Mr Rattenburry asked the Attorney-General, upon notice, on 26 August 2009:

(1) Given that data showing the number of arrests in the ACT for drug consumers compared to drug providers (excluding Simple Cannabis Offence Notices) is contained in the Australian Crime Commission's Illicit Drug Data Reports and that the reports indicate a significant upward trend in arrest numbers for consumers and a significant downward trend in arrest number for providers from the financial year 2004-05 onwards, what is the Government's explanation for the increasing upward trend for consumers and the downward trend for providers.

(2) What is the Government's explanation for the high percentage of consumer arrests in light of the often stated position that best practice policing and investigation focuses resources on prosecuting providers not consumers.

(3) Can the Minister provide data for arrests and convictions or outcomes from those arrests for consumers and providers by (a) age (or age group if necessary to de-identify data) and (b) Act and section number relevant to the arrest for each year from 2000-2001 to 2007-08 inclusive.

(4) Can the Minister provide indicators for the levels of (a) drug related crimes and (b) reductions in drug supply and drug use for each year from 2000-2001 to 2007-08 inclusive.
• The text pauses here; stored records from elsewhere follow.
Relaxed structures from a DFT study of the Zr adatom on Si/Zr-terminated CrB-type ZrSi(001)

They can include metastable forms and reference structures, such as a clean host or a free molecule. Learned potentials proposed many of the starting structures, and made any amorphous part.

A slab (Si30Zr31), relaxed in r2SCAN with the first 30 atoms held:
61
Lattice="9.4224 4.9724 0 0 9.9448 0 0 0 24" pbc="T T F"
Zr 1.884 3.529 6.5
Zr 5.653 3.529 6.5
Si 0 5.748 6.5
Si 3.769 5.748 6.5
Si 7.538 5.748 6.5
Zr 0 8.502 6.5
Zr 3.769 8.502 6.5
Zr 7.538 8.502 6.5
Si 1.884 10.72 6.5
Si 5.653 10.72 6.5
Zr 0 1.443 8.38
Si 0 4.197 8.38
Si 3.769 4.197 8.38
Si 7.538 4.197 8.38
Zr 1.885 6.416 8.38
Zr 5.653 6.416 8.38
Si 1.885 9.17 8.38
Si 5.653 9.17 8.38
Zr 3.769 11.388 8.38
Zr 7.538 11.388 8.38
Zr 1.884 3.529 10.26
Zr 5.653 3.529 10.26
Si 0 5.748 10.26
Si 3.769 5.748 10.26
Si 7.538 5.748 10.26
Zr 0 8.502 10.26
Zr 3.769 8.502 10.26
Zr 7.538 8.502 10.26
Si 1.884 10.72 10.26
Si 5.653 10.72 10.26
Zr 0.004 1.437 12.139
Si 7.557 4.204 12.129
Si 1.868 9.143 12.145
Si 5.646 9.161 12.146
Zr 3.75 11.37 12.143
Si 3.768 4.205 12.15
Zr 1.897 6.395 12.174
Zr 5.652 6.402 12.164
Si 9.421 9.174 12.153
Zr 7.542 11.379 12.153
Zr 5.678 3.506 13.944
Zr 1.904 3.527 14.027
Si 7.588 5.731 14.03
Zr 3.747 8.477 14.047
Si 1.859 10.666 14.003
Si 5.599 10.711 14.014
Si 9.42 10.724 14.044
Zr 7.543 8.528 14.064
Zr 9.385 13.462 14.08
Si 3.804 5.647 14.169
Zr 5.74 6.585 15.739
Zr 7.472 11.422 15.778
Zr 0.073 1.457 15.864
Zr 1.875 6.286 15.873
Si 1.846 9.224 15.949
Zr 3.629 11.371 15.854
Si 7.37 4.334 16.029
Si 9.304 9.275 16.021
Si 5.623 9.375 15.969
Zr 4.39 4.211 16.541
Si 1.891 3.439 16.854

A slab (Si30Zr31), relaxed in r2SCAN with the first 30 atoms held:
61
Lattice="9.4224 4.9724 0 0 9.9448 0 0 0 24" pbc="T T F"
Zr 1.884 3.529 6.5
Zr 5.653 3.529 6.5
Si 0 5.748 6.5
Si 3.769 5.748 6.5
Si 7.538 5.748 6.5
Zr 0 8.502 6.5
Zr 3.769 8.502 6.5
Zr 7.538 8.502 6.5
Si 1.884 10.72 6.5
Si 5.653 10.72 6.5
Zr 0 1.443 8.38
Si 0 4.197 8.38
Si 3.769 4.197 8.38
Si 7.538 4.197 8.38
Zr 1.885 6.416 8.38
Zr 5.653 6.416 8.38
Si 1.885 9.17 8.38
Si 5.653 9.17 8.38
Zr 3.769 11.388 8.38
Zr 7.538 11.388 8.38
Zr 1.884 3.529 10.26
Zr 5.653 3.529 10.26
Si 0 5.748 10.26
Si 3.769 5.748 10.26
Si 7.538 5.748 10.26
Zr 0 8.502 10.26
Zr 3.769 8.502 10.26
Zr 7.538 8.502 10.26
Si 1.884 10.72 10.26
Si 5.653 10.72 10.26
Zr 0.005 1.424 12.147
Si 3.773 4.188 12.148
Zr 1.884 6.407 12.149
Si 1.884 9.15 12.141
Si 9.418 9.161 12.148
Zr 3.764 11.369 12.147
Si 7.542 4.196 12.151
Zr 5.657 6.397 12.16
Si 5.649 9.168 12.151
Zr 7.534 11.37 12.16
Zr 1.884 3.522 14.044
Si 0.003 5.732 14.026
Si 3.766 5.732 14.026
Si 7.581 5.753 14.046
Zr 0 8.492 14.047
Zr 3.769 8.492 14.047
Si 1.885 10.671 14.013
Si 5.61 10.725 14.046
Zr 5.668 3.538 14.055
Zr 7.524 8.511 14.055
Zr 1.884 6.311 15.818
Zr 5.664 6.403 15.766
Zr 7.527 11.376 15.766
Zr 0.088 1.443 15.866
Zr 3.681 11.388 15.866
Si 3.854 4.245 16.002
Si 7.539 4.327 15.988
Si 1.884 9.228 15.955
Si 9.337 9.217 16.002
Si 5.652 9.3 15.988
Zr 1.885 3.524 17.479

A slab (Si30Zr31), relaxed in r2SCAN with the first 30 atoms held:
61
Lattice="9.4224 4.9724 0 0 9.9448 0 0 0 24" pbc="T T F"
Zr 1.884 3.529 6.5
Zr 5.653 3.529 6.5
Si 0 5.748 6.5
Si 3.769 5.748 6.5
Si 7.538 5.748 6.5
Zr 0 8.502 6.5
Zr 3.769 8.502 6.5
Zr 7.538 8.502 6.5
Si 1.884 10.72 6.5
Si 5.653 10.72 6.5
Zr 0 1.443 8.38
Si 0 4.197 8.38
Si 3.769 4.197 8.38
Si 7.538 4.197 8.38
Zr 1.885 6.416 8.38
Zr 5.653 6.416 8.38
Si 1.885 9.17 8.38
Si 5.653 9.17 8.38
Zr 3.769 11.388 8.38
Zr 7.538 11.388 8.38
Zr 1.884 3.529 10.26
Zr 5.653 3.529 10.26
Si 0 5.748 10.26
Si 3.769 5.748 10.26
Si 7.538 5.748 10.26
Zr 0 8.502 10.26
Zr 3.769 8.502 10.26
Zr 7.538 8.502 10.26
Si 1.884 10.72 10.26
Si 5.653 10.72 10.26
Si 3.769 4.191 12.134
Si 1.862 9.159 12.143
Si 5.676 9.159 12.143
Zr 3.769 11.378 12.126
Si 0.011 4.201 12.158
Si 7.528 4.201 12.157
Zr 1.891 6.402 12.154
Zr 5.647 6.402 12.153
Zr 9.414 6.407 12.155
Zr 7.547 11.38 12.155
Zr 1.915 3.506 14.043
Zr 5.624 3.505 14.04
Zr 3.769 8.502 13.978
Si 1.879 10.705 13.991
Si 5.659 10.705 13.991
Si 3.769 5.613 14.086
Si 0.028 5.751 14.058
Si 7.509 5.751 14.058
Zr 7.563 8.523 14.106
Zr 9.397 13.495 14.106
Zr 0.012 1.44 15.797
Zr 1.973 6.522 15.799
Zr 5.565 6.523 15.798
Zr 3.768 11.256 15.771
Zr 7.525 11.385 15.797
Si 0.171 4.355 16.038
Si 7.364 4.355 16.039
Si 1.8 9.316 16.023
Si 5.738 9.317 16.023
Zr 3.778 4.197 16.431
Si 3.769 8.367 16.895

A slab (Si30Zr31), relaxed in r2SCAN with the first 30 atoms held:
61
Lattice="9.4224 4.9724 0 0 9.9448 0 0 0 24" pbc="T T F"
Zr 1.884 3.529 6.5
Zr 5.653 3.529 6.5
Si 0 5.748 6.5
Si 3.769 5.748 6.5
Si 7.538 5.748 6.5
Zr 0 8.502 6.5
Zr 3.769 8.502 6.5
Zr 7.538 8.502 6.5
Si 1.884 10.72 6.5
Si 5.653 10.72 6.5
Zr 0 1.443 8.38
Si 0 4.197 8.38
Si 3.769 4.197 8.38
Si 7.538 4.197 8.38
Zr 1.885 6.416 8.38
Zr 5.653 6.416 8.38
Si 1.885 9.17 8.38
Si 5.653 9.17 8.38
Zr 3.769 11.388 8.38
Zr 7.538 11.388 8.38
Zr 1.884 3.529 10.26
Zr 5.653 3.529 10.26
Si 0 5.748 10.26
Si 3.769 5.748 10.26
Si 7.538 5.748 10.26
Zr 0 8.502 10.26
Zr 3.769 8.502 10.26
Zr 7.538 8.502 10.26
Si 1.884 10.72 10.26
Si 5.653 10.72 10.26
Si 3.777 4.188 12.146
Si 7.554 4.171 12.145
Zr 5.673 6.397 12.143
Zr 9.419 6.409 12.139
Si 1.865 9.176 12.129
Si 0.002 4.202 12.153
Zr 1.881 6.406 12.153
Si 5.655 9.177 12.15
Zr 3.77 11.374 12.164
Zr 7.525 11.367 12.174
Zr 3.744 8.478 13.944
Zr 5.676 3.504 14.047
Si 3.824 5.739 14.014
Si 7.563 5.694 14.003
Si 0.002 5.751 14.044
Zr 7.519 8.5 14.027
Si 1.835 10.704 14.03
Zr 1.879 3.555 14.064
Zr 0.038 8.49 14.08
Si 5.619 10.619 14.169
Zr 3.683 11.557 15.74
Zr 1.951 6.449 15.778
Si 7.576 4.251 15.949
Zr 5.793 6.398 15.855
Zr 9.349 6.429 15.864
Zr 7.548 11.258 15.873
Si 0.118 4.303 16.021
Si 3.799 4.402 15.969
Si 2.052 9.306 16.029
Zr 5.032 9.184 16.542
Si 7.531 8.411 16.855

Mr Corbell: The answer to the member's question is as follows:

1. The volume of arrests for drug consumers and drug providers for the ACT is significantly lower than all other Australian jurisdictions. As the ACT data is a particularly small statistical sample, any trends derived from this data should be interpreted with caution.

Having undertaken some analysis of this data, ACT Policing notes that the proportion of drug consumer arrests, as opposed to drug provider arrests in the ACT, is not significantly different from other jurisdictions.

Further analysis of this issue points to the research which suggests that unemployed drug consumers who are drug addicts may commit property crime offences to fund their drug addiction. The increased trend in the arrest of drug consumers in the ACT is consistent with an increased trend in the arrest of offenders committing property crime offences over the same period.

It is often the case that illicit drugs are detected on persons when they are initially apprehended for other, non-drug related offences. Given the growth in property crime offences, the growth in drug consumer arrests is plausible.

To break the cycle of crime and illicit drugs, as well as to reduce both the demand and harms involving illicit drugs, ACT Policing, in partnership with ACT Health, operates a Drug Diversion Program. The program enables police to divert drug consumers detected in possession of a small amount of drugs away from the Criminal Justice System and to ACT Health Drug Programs for evaluation, education and treatment.